#### [YOUR INSTRUCTIONS]
Without changing a single character, write out every record below.

#### [RECORDED DATA]
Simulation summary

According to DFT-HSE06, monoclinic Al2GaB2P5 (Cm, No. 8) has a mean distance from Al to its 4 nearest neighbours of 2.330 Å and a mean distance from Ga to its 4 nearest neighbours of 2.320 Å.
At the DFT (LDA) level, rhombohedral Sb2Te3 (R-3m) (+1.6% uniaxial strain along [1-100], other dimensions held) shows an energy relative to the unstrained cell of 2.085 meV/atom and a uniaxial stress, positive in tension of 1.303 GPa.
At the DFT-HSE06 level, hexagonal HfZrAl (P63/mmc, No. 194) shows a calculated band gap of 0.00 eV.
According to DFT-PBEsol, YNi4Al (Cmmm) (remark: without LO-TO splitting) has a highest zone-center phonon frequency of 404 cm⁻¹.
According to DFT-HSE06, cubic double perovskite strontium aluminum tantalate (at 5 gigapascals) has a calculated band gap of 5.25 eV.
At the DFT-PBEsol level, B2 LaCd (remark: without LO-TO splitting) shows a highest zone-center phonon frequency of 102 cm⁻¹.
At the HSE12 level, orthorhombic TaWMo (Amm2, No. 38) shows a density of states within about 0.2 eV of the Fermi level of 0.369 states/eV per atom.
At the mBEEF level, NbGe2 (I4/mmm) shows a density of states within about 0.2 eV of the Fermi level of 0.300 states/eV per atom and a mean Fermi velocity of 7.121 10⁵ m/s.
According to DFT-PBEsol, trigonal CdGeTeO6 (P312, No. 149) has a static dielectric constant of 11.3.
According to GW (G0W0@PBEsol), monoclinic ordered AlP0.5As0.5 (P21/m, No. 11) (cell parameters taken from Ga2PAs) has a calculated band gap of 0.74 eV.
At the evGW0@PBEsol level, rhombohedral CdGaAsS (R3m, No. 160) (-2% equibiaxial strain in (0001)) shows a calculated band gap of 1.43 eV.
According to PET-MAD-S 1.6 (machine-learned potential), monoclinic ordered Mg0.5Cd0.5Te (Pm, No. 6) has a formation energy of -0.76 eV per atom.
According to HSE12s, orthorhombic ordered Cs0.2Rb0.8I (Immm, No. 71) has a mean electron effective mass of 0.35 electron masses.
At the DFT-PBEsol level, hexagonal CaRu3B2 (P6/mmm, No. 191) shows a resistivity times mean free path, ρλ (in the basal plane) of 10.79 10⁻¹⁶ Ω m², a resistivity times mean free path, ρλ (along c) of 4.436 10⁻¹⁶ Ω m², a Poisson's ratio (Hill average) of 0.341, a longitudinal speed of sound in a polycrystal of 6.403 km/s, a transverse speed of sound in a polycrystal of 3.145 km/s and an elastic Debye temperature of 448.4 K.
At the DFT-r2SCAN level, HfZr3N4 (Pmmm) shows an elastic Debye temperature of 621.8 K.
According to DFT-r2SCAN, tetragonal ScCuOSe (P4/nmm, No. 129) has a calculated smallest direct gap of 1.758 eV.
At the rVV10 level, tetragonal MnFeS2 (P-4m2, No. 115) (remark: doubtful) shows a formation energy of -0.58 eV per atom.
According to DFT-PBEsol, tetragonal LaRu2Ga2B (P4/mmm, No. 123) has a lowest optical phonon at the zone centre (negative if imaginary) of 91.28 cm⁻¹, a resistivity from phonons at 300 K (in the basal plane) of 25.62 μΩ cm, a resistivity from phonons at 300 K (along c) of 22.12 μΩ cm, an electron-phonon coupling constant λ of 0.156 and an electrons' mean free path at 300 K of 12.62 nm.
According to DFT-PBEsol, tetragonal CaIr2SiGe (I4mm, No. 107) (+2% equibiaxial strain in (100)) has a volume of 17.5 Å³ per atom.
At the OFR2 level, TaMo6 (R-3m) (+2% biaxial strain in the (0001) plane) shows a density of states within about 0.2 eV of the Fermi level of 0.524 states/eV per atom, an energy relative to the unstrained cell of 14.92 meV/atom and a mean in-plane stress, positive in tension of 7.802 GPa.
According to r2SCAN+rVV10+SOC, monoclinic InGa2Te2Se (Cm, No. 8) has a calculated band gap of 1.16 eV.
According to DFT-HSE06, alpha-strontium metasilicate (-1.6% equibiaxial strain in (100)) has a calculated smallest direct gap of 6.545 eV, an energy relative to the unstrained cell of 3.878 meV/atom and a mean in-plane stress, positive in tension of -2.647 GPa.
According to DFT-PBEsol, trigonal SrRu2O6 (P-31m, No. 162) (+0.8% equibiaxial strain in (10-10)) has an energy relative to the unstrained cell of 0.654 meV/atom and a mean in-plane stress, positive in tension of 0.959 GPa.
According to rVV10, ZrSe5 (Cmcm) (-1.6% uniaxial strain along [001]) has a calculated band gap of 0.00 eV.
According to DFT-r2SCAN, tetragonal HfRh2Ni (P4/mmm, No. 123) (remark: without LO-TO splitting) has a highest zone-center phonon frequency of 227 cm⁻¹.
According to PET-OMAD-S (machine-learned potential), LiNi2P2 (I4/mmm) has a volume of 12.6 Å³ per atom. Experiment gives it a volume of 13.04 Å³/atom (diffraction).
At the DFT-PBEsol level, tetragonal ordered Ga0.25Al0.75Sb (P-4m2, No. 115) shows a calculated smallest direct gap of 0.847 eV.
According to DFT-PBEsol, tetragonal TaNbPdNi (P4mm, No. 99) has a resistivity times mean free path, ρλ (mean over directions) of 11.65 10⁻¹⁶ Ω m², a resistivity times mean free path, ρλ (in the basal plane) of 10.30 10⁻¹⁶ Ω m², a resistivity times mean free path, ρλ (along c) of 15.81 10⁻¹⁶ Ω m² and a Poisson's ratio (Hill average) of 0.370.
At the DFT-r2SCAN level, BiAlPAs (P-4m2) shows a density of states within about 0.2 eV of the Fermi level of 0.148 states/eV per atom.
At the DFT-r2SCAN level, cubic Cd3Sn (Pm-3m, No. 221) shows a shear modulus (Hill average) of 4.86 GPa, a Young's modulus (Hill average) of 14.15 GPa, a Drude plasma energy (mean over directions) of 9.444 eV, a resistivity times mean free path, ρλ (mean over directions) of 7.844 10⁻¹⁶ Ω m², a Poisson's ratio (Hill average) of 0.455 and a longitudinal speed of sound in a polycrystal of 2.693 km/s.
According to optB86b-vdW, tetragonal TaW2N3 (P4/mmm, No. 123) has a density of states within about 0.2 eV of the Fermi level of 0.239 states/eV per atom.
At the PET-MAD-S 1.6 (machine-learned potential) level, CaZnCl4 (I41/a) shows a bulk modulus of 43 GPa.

#### [ANSWER TO THIS TASK]
Simulation summary

According to DFT-HSE06, monoclinic Al2GaB2P5 (Cm, No. 8) has a mean distance from Al to its 4 nearest neighbours of 2.330 Å and a mean distance from Ga to its 4 nearest neighbours of 2.320 Å.
At the DFT (LDA) level, rhombohedral Sb2Te3 (R-3m) (+1.6% uniaxial strain along [1-100], other dimensions held) shows an energy relative to the unstrained cell of 2.085 meV/atom and a uniaxial stress, positive in tension of 1.303 GPa.
At the DFT-HSE06 level, hexagonal HfZrAl (P63/mmc, No. 194) shows a calculated band gap of 0.00 eV.
According to DFT-PBEsol, YNi4Al (Cmmm) (remark: without LO-TO splitting) has a highest zone-center phonon frequency of 404 cm⁻¹.
According to DFT-HSE06, cubic double perovskite strontium aluminum tantalate (at 5 gigapascals) has a calculated band gap of 5.25 eV.
At the DFT-PBEsol level, B2 LaCd (remark: without LO-TO splitting) shows a highest zone-center phonon frequency of 102 cm⁻¹.
At the HSE12 level, orthorhombic TaWMo (Amm2, No. 38) shows a density of states within about 0.2 eV of the Fermi level of 0.369 states/eV per atom.
At the mBEEF level, NbGe2 (I4/mmm) shows a density of states within about 0.2 eV of the Fermi level of 0.300 states/eV per atom and a mean Fermi velocity of 7.121 10⁵ m/s.
According to DFT-PBEsol, trigonal CdGeTeO6 (P312, No. 149) has a static dielectric constant of 11.3.
According to GW (G0W0@PBEsol), monoclinic ordered AlP0.5As0.5 (P21/m, No. 11) (cell parameters taken from Ga2PAs) has a calculated band gap of 0.74 eV.
At the evGW0@PBEsol level, rhombohedral CdGaAsS (R3m, No. 160) (-2% equibiaxial strain in (0001)) shows a calculated band gap of 1.43 eV.
According to PET-MAD-S 1.6 (machine-learned potential), monoclinic ordered Mg0.5Cd0.5Te (Pm, No. 6) has a formation energy of -0.76 eV per atom.
According to HSE12s, orthorhombic ordered Cs0.2Rb0.8I (Immm, No. 71) has a mean electron effective mass of 0.35 electron masses.
At the DFT-PBEsol level, hexagonal CaRu3B2 (P6/mmm, No. 191) shows a resistivity times mean free path, ρλ (in the basal plane) of 10.79 10⁻¹⁶ Ω m², a resistivity times mean free path, ρλ (along c) of 4.436 10⁻¹⁶ Ω m², a Poisson's ratio (Hill average) of 0.341, a longitudinal speed of sound in a polycrystal of 6.403 km/s, a transverse speed of sound in a polycrystal of 3.145 km/s and an elastic Debye temperature of 448.4 K.
At the DFT-r2SCAN level, HfZr3N4 (Pmmm) shows an elastic Debye temperature of 621.8 K.
According to DFT-r2SCAN, tetragonal ScCuOSe (P4/nmm, No. 129) has a calculated smallest direct gap of 1.758 eV.
At the rVV10 level, tetragonal MnFeS2 (P-4m2, No. 115) (remark: doubtful) shows a formation energy of -0.58 eV per atom.
According to DFT-PBEsol, tetragonal LaRu2Ga2B (P4/mmm, No. 123) has a lowest optical phonon at the zone centre (negative if imaginary) of 91.28 cm⁻¹, a resistivity from phonons at 300 K (in the basal plane) of 25.62 μΩ cm, a resistivity from phonons at 300 K (along c) of 22.12 μΩ cm, an electron-phonon coupling constant λ of 0.156 and an electrons' mean free path at 300 K of 12.62 nm.
According to DFT-PBEsol, tetragonal CaIr2SiGe (I4mm, No. 107) (+2% equibiaxial strain in (100)) has a volume of 17.5 Å³ per atom.
At the OFR2 level, TaMo6 (R-3m) (+2% biaxial strain in the (0001) plane) shows a density of states within about 0.2 eV of the Fermi level of 0.524 states/eV per atom, an energy relative to the unstrained cell of 14.92 meV/atom and a mean in-plane stress, positive in tension of 7.802 GPa.
According to r2SCAN+rVV10+SOC, monoclinic InGa2Te2Se (Cm, No. 8) has a calculated band gap of 1.16 eV.
According to DFT-HSE06, alpha-strontium metasilicate (-1.6% equibiaxial strain in (100)) has a calculated smallest direct gap of 6.545 eV, an energy relative to the unstrained cell of 3.878 meV/atom and a mean in-plane stress, positive in tension of -2.647 GPa.
According to DFT-PBEsol, trigonal SrRu2O6 (P-31m, No. 162) (+0.8% equibiaxial strain in (10-10)) has an energy relative to the unstrained cell of 0.654 meV/atom and a mean in-plane stress, positive in tension of 0.959 GPa.
According to rVV10, ZrSe5 (Cmcm) (-1.6% uniaxial strain along [001]) has a calculated band gap of 0.00 eV.
According to DFT-r2SCAN, tetragonal HfRh2Ni (P4/mmm, No. 123) (remark: without LO-TO splitting) has a highest zone-center phonon frequency of 227 cm⁻¹.
According to PET-OMAD-S (machine-learned potential), LiNi2P2 (I4/mmm) has a volume of 12.6 Å³ per atom. Experiment gives it a volume of 13.04 Å³/atom (diffraction).
At the DFT-PBEsol level, tetragonal ordered Ga0.25Al0.75Sb (P-4m2, No. 115) shows a calculated smallest direct gap of 0.847 eV.
According to DFT-PBEsol, tetragonal TaNbPdNi (P4mm, No. 99) has a resistivity times mean free path, ρλ (mean over directions) of 11.65 10⁻¹⁶ Ω m², a resistivity times mean free path, ρλ (in the basal plane) of 10.30 10⁻¹⁶ Ω m², a resistivity times mean free path, ρλ (along c) of 15.81 10⁻¹⁶ Ω m² and a Poisson's ratio (Hill average) of 0.370.
At the DFT-r2SCAN level, BiAlPAs (P-4m2) shows a density of states within about 0.2 eV of the Fermi level of 0.148 states/eV per atom.
At the DFT-r2SCAN level, cubic Cd3Sn (Pm-3m, No. 221) shows a shear modulus (Hill average) of 4.86 GPa, a Young's modulus (Hill average) of 14.15 GPa, a Drude plasma energy (mean over directions) of 9.444 eV, a resistivity times mean free path, ρλ (mean over directions) of 7.844 10⁻¹⁶ Ω m², a Poisson's ratio (Hill average) of 0.455 and a longitudinal speed of sound in a polycrystal of 2.693 km/s.
According to optB86b-vdW, tetragonal TaW2N3 (P4/mmm, No. 123) has a density of states within about 0.2 eV of the Fermi level of 0.239 states/eV per atom.
At the PET-MAD-S 1.6 (machine-learned potential) level, CaZnCl4 (I41/a) shows a bulk modulus of 43 GPa.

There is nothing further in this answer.